[Computer-go] Computer-go Digest, Vol 12, Issue 89

Sun Jan 30 07:13:24 PST 2011

> 57.5% is still a 50 Elo improvement, so I'm not unhappy to hear this. Did 
> you take the reduced playouts per second into account in your experiments? 
> How many games did you play?

    I was planning to test fixed time per game after having 100 elo 
improvement with fixed 20k playouts per game. Then I was a bit disappointed 
and stopped the testing at 450 games with 57.5%, same with the result of 
LGR-1.

> As far as I understand, you tried LGRF-1 conditioned on 3x3 patterns. What 
> are your results for plain LGRF-1 without patterns, and did you try LGRF-2 
> at all?

   Yes, this testing was LGRF-2 with 3x3 patterns checked for the reply, 
last move, and second reply. A reply is played only if all the three 
patterns match. I haven't tested LGRF-2 without 3x3 patterns, because I 
thought patterns should help a lot. But looks like I had too much 
condifence. :(

> It is possible that canned responses in LGRF fashion have a certain 
> expected quality that does not change much with the quality of the 
> underlying policy.
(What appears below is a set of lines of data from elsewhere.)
Relaxed structures from a DFT study of the coincidence interface of Mo(110) with N-terminated TiN(111)

They can include metastable forms and reference structures, such as a clean host or a free molecule. Learned potentials proposed many of the starting structures, and made any amorphous part.

A slab (Mo83N52Ti39), relaxed in r2SCAN with the first 40 atoms held:
174
Lattice="7.2762 2.5725 0 -1.819 12.8626 0 0 0 33.1538" pbc="T T F"
Ti 1.447 0.794 12.623
Ti 1.125 11.125 12.619
Ti 2.544 13.684 12.6
Ti 5.472 13.695 12.589
Ti -0.108 3.313 12.696
Ti 2.827 3.326 12.658
Ti 5.783 3.336 12.651
Ti 4.223 5.902 12.719
Ti -0.28 8.522 12.708
Ti 4.052 11.103 12.652
Ti 1.272 5.947 12.781
Ti 2.655 8.497 12.818
Ti 5.615 8.504 12.763
N 1.364 2.379 13.831
N 4.292 2.438 13.79
N 1.12 12.861 13.85
N 5.439 15.36 13.792
N 2.763 4.922 13.933
N 5.657 4.893 13.946
N -0.099 4.889 13.981
N 4.308 7.502 14.016
N -0.326 10.363 13.955
N 2.532 10.395 14.002
N 5.403 10.395 14.042
N 4.077 12.933 13.95
N 1.118 7.726 14.15
Mo 1.327 3.854 15.257
Mo 4.039 3.883 15.281
Mo 5.771 6.43 15.303
Mo 2.882 6.502 15.285
Mo 1.113 11.383 15.341
Mo 5.625 13.909 15.328
Mo 6.667 3.718 15.439
Mo -0.511 8.806 15.412
Mo 3.935 11.397 15.374
Mo 2.918 13.994 15.396
Mo 2.06 1.147 15.454
Mo 0.17 6.25 15.515
Mo 4.79 8.903 15.498
Mo 2.164 9.014 15.592
N 1.363 2.517 6.732
N 4.303 2.509 6.72
N -0.303 10.194 6.746
N 1.09 12.779 6.716
N 4.032 12.771 6.728
N 5.425 15.36 6.713
N -0.177 5.085 6.791
N 2.76 5.092 6.771
N 5.698 5.095 6.752
N 1.23 7.635 6.801
N 4.164 7.646 6.8
N 2.635 10.194 6.769
N 5.572 10.199 6.788
Ti -0.105 1.63 7.496
Ti 2.834 1.625 7.486
Ti 1.299 4.211 7.544
Ti 4.235 4.208 7.517
Ti -0.384 11.912 7.493
Ti 2.557 11.912 7.51
Ti 5.498 11.915 7.535
Ti 3.953 14.485 7.487
Ti -0.235 6.782 7.598
Ti 2.702 6.785 7.592
Ti 5.639 6.787 7.573
Ti 1.163 9.346 7.564
Ti 4.103 9.35 7.586
N 1.431 0.797 9.02
N 5.765 3.375 9.036
N 2.553 13.647 9.019
N 5.496 13.635 9.033
N -0.118 3.372 9.09
N 2.819 3.378 9.063
N 1.287 5.933 9.13
N 4.218 5.938 9.115
N -0.246 8.486 9.111
N 2.691 8.492 9.133
N 5.624 8.498 9.134
N 1.158 11.056 9.058
N 4.092 11.054 9.086
Ti 1.371 2.463 10.158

In that case, they could lead to big improvements, to 
> no effect or even to degradation of playing strength depending on how 
> strong your program already is pre-LGRF. Of course this also depends on 
> how you prioritize LGRF and how successful you are in replacing 
> low-quality moves, but not high-quality moves of your default policy with 
> its suggestions. We would need to study this systematically.

   My target was set on 100 Elo, or at least 70 Elo. 50 Elo with 15% speed 
cost is not very satisfying (for me). Agree, we would need to do systematic 
experiments to adapt LGRF-2 to softmax. And I believe it is a very good 
research direction to develop an algorithm to automatically learn the 
feature weights combined with LGRF.

Aja